I had a revisit to a shoreline bluff that I did some work on 15 years ago. At the time, a relatively recent slide had taken place that left a pile of debris on the upper beach. The slide had also pushed over a tree that was growing near the base of the bluff. Seventeen years after the slide the tree is still hanging on and in fact, two of its limbs are now growing upward as leads. Rather impressive that a tree could maintain this angle.
This shore reach is fairly stable. Despite being fairly exposed to open fetch, waves do not reach the toe of the bluff very often and the beach is well supplied with sediment from eroding bluffs to the west. When waves do reach the bluff toe, the erosion is slow due to the hard compact nature of these preglacial deposits.
The slide that pushed the tree over was a but unusual in that it was not from the steep bluff face collapsing, but was instead a flow of loose material that had "waterfalled" down the cliff from a very low angle slide on the upland above the bluff.

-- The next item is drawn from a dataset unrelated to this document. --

"Ga", "Ga", "N", "Ga", "Ga", "N", "Ga", "N", "Ga", "N", "Ga", "N", "Ga", "N", "Ga", "N", "Ga", "N", "Ga", "N", "Ga", "N", "Ga", "N", "Ga", "N", "Ga", "N", "Ga", "N", "Ga", "N", "Ga", "N", "Ga", "N", "Ga", "N", "Ga", "N", "Ga", "N", "Ga", "N", "Ga", "N", "Ga", "N", "Ga", "N", "Ga", "N", "Ga", "N", "Ga", "N", "Ga", "N", "Ga", "N", "Ga", "N", "Ga", "N", "Ga", "N", "Ga", "N", "Ga", "Ga", "N", "N", "Ga", "Ga", "N", "N", "N", "Ga", "Ga", "Ga", "Ga", "N", "N", "N", "Ga", "N", "N", "N", "N", "Ga", "Ga", "Ga", "N", "N", "N", "N", "Ga", "Ga", "Ga", "Ga", "W", "W", "W", "Ir", "Ir", "Ir", "Ir", "Ir", "Ir", "Ir", "Ir", "Ir", "Ir", "Ir", "Ir", "Ir", "Ir", "Ir", "W", "W", "W", "Ir", "Ir", "Ir", "Ir", "Ir", "Ir", "W", "W", "W", "Ir", "Ir", "Ir", "Ir", "Ir", "Ir", "Ir", "Ir", "Ir", "Ir", "Ir", "Ir", "W", "W", "W", "Ir", "Ir", "Ir", "Ir", "Ir", "Ir"], "cartesian_positions_angstrom": [[-11.159, 3.245, -15.688], [-6.919, 3.252, -15.683], [-2.65, 3.252, -15.674], [-0.538, 1.926, -14.954], [-9.026, 1.926, -14.959], [-4.785, 1.948, -14.956], [-4.785, 4.55, -14.949], [-0.526, 4.545, -14.897], [-9.039, 4.545, -14.901], [-11.156, 1.89, -13.485], [-2.662, 4.566, -13.264], [-6.904, 4.566, -13.267], [-2.655, 1.968, -13.248], [-6.91, 1.968, -13.251], [-11.161, 4.424, -13.213], [-4.782, 0.672, -12.583], [-0.497, 0.695, -12.43], [-9.067, 0.696, -12.432], [-4.786, 3.235, -12.195], [-0.918, 3.27, -11.886], [-8.651, 3.268, -11.888], [-11.158, 2.722, -11.083], [-11.162, 0.07, -10.27], [-4.784, 0.186, -10.224], [-4.784, 3.294, -10.226], [-8.027, 0.208, -10.177], [-1.539, 0.209, -10.174], [-1.58, 3.307, -10.109], [-7.986, 3.307, -10.112], [-3.173, 0.696, -9.232], [-3.192, 2.644, -9.248], [-6.395, 0.695, -9.232], [-6.374, 2.643, -9.248], [-12.634, 2.554, -9.134], [-9.683, 2.555, -9.133], [-12.742, 0.6, -9.098], [-9.578, 0.6, -9.099], [-3.192, 3.257, -7.412], [-6.376, 3.257, -7.413], [-3.181, 5.216, -7.381], [-6.386, 5.216, -7.382], [-12.749, 5.162, -7.306], [-9.571, 5.162, -7.306], [-12.747, 3.212, -7.327], [-9.573, 3.213, -7.327], [-4.784, 0.656, -6.473], [-1.607, 0.636, -6.434], [-7.96, 0.636, -6.434], [-4.783, 2.616, -6.462], [-1.608, 2.59, -6.443], [-7.958, 2.59, -6.443], [-11.16, 0.618, -6.399], [-11.16, 2.565, -6.397], [-4.782, 0.01, -4.611], [-4.783, 3.242, -4.623], [-1.598, 0.0, -4.591], [-1.598, 3.237, -4.612], [-11.159, -0.008, -4.57], [-11.16, 3.235, -4.586], [-7.967, 0.0, -4.591], [-7.968, 3.237, -4.611], [-6.377, 2.599, -3.682], [-6.377, 0.642, -3.682], [-3.188, 2.599, -3.682], [-3.188, 0.642, -3.682], [0.0, 2.599, -3.682], [0.0, 0.642, -3.682], [-9.565, 2.599, -3.682], [-9.565, 0.642, -3.682], [-3.188, 0.002, -1.841], [-3.188, 3.239, -1.841], [0.0, 0.002, -1.841], [0.0, 3.239, -1.841], [-9.565, 0.002, -1.841], [-9.565, 3.239, -1.841], [-6.377, 0.002, -1.841], [-6.377, 3.239, -1.841], [-4.783, 2.599, -0.92], [-4.783, 0.642, -0.92], [-1.594, 2.599, -0.92], [-1.594, 0.642, -0.92], [-11.16, 2.599, -0.92], [-11.16, 0.642, -0.92], [-7.971, 2.599, -0.92], [-7.971, 0.642, -0.92], [-1.594, 0.002, 0.92], [-1.594, 3.239, 0.92], [-11.16, 0.002, 0.92], [-11.16, 3.239, 0.92], [-7.971, 0.002, 0.92], [-7.971, 3.239, 0.92], [-4.783, 0.002, 0.92], [-4.783, 3.239, 0.92], [-3.188, 2.599, 1.841], [-3.188, 0.642, 1.841], [0.0, 2.599, 1.841], [0.0, 0.642, 1.841], [-9.565, 2.599, 1.841], [-9.565, 0.642, 1.841], [-6.377, 2.599, 1.841], [-6.377, 0.642, 1.841], [0.0, 0.002, 3.682], [0.0, 3.239, 3.682], [-9.565, 0.002, 3.682], [-9.565, 3.239, 3.682], [-6.377, 0.002, 3.682], [-6.377, 3.239, 3.682], [-3.188, 0.002, 3.682], [-3.188, 3.239, 3.682], [-1.599, 2.596, 4.571], [-1.603, 0.646, 4.577], [-11.153, 2.596, 4.571], [-11.152, 0.647, 4.574], [-7.973, 2.602, 4.612], [-7.972, 0.639, 4.635], [-4.78, 2.603, 4.613], [-4.782, 0.639, 4.637], [-11.133, 5.192, 6.386], [-1.617, 5.191, 6.39], [-11.142, 3.244, 6.395], [-1.61, 3.243, 6.397], [-7.981, 5.202, 6.485], [-4.774, 5.203, 6.486], [-7.98, 3.238, 6.474], [-4.774, 3.239, 6.478], [-0.001, 0.654, 7.211], [-12.751, 2.592, 7.255], [-6.379, 2.608, 7.373], [-3.154, 2.604, 7.372], [-9.597, 2.601, 7.375], [-9.593, 0.64, 7.41], [-3.158, 0.643, 7.417], [-6.377, 0.649, 7.434], [-12.72, 5.172, 8.98], [-12.748, 3.261, 9.035], [-6.381, 3.26, 9.223], [-9.653, 3.25, 9.216], [-3.098, 3.254, 9.219], [-6.382, 5.214, 9.272], [-9.732, 5.197, 9.267], [-3.037, 5.204, 9.266], [-1.385, 0.668, 10.117], [-11.353, 0.675, 10.121], [-8.052, 0.656, 10.148], [-4.706, 0.656, 10.151], [-4.744, 2.742, 10.149], [-8.014, 2.742, 10.152], [-1.475, 2.687, 10.179], [-11.269, 2.634, 10.185], [-0.186, 0.556, 11.805], [-8.415, 0.574, 12.058], [-4.418, 0.571, 12.078], [-0.047, 3.184, 12.294], [-8.566, 3.2, 12.461], [-4.299, 3.197, 12.469], [-10.678, 1.86, 13.095], [-2.182, 1.866, 13.104], [-2.181, 4.498, 13.117], [-10.682, 4.51, 13.12], [-6.43, 4.49, 13.163], [-6.429, 1.88, 13.166], [-0.055, 1.895, 14.744], [-0.056, 4.483, 14.752], [-8.559, 1.895, 14.81], [-4.305, 1.893, 14.816], [-8.553, 4.488, 14.822], [-4.306, 4.487, 14.825], [-10.693, 0.594, 15.504], [-2.171, 0.593, 15.515], [-6.434, 0.597, 15.578], [-2.175, 3.19, 15.62], [-6.431, 3.191, 15.659], [-10.688, 3.192, 15.602], [-0.054, 0.597, 17.188], [-4.301, 0.595, 17.228], [-8.562, 0.599, 17.228], [-0.054, 3.194, 17.178], [-4.302, 3.192, 17.222], [-8.562, 3.196, 17.218], [-2.173, 4.497, 18.046], [-6.432, 4.498, 18.065], [-10.688, 4.499, 18.037], [-2.172, 1.886, 18.039], [-6.434, 1.886, 18.058], [-10.688, 1.89, 18.038], [-0.054, 4.5, 19.639], [-4.303, 4.495, 19.655], [-8.559, 4.5, 19.653], [-0.054, 1.889, 19.64], [-4.303, 1.885, 19.632], [-8.558, 1.889,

I found my notes on the slide "Failure slope is impacted by perched water being directed into a more sandy ice contact deposit that is not consolidated. Failure does not appear to be the result of clearing. Several old growth trees impacted. Failure slope is less than 10 degrees. Failure extends 250 feet back from the top edge of the bluff."
This slide taught me a few lessons and made me very alert for similar slides.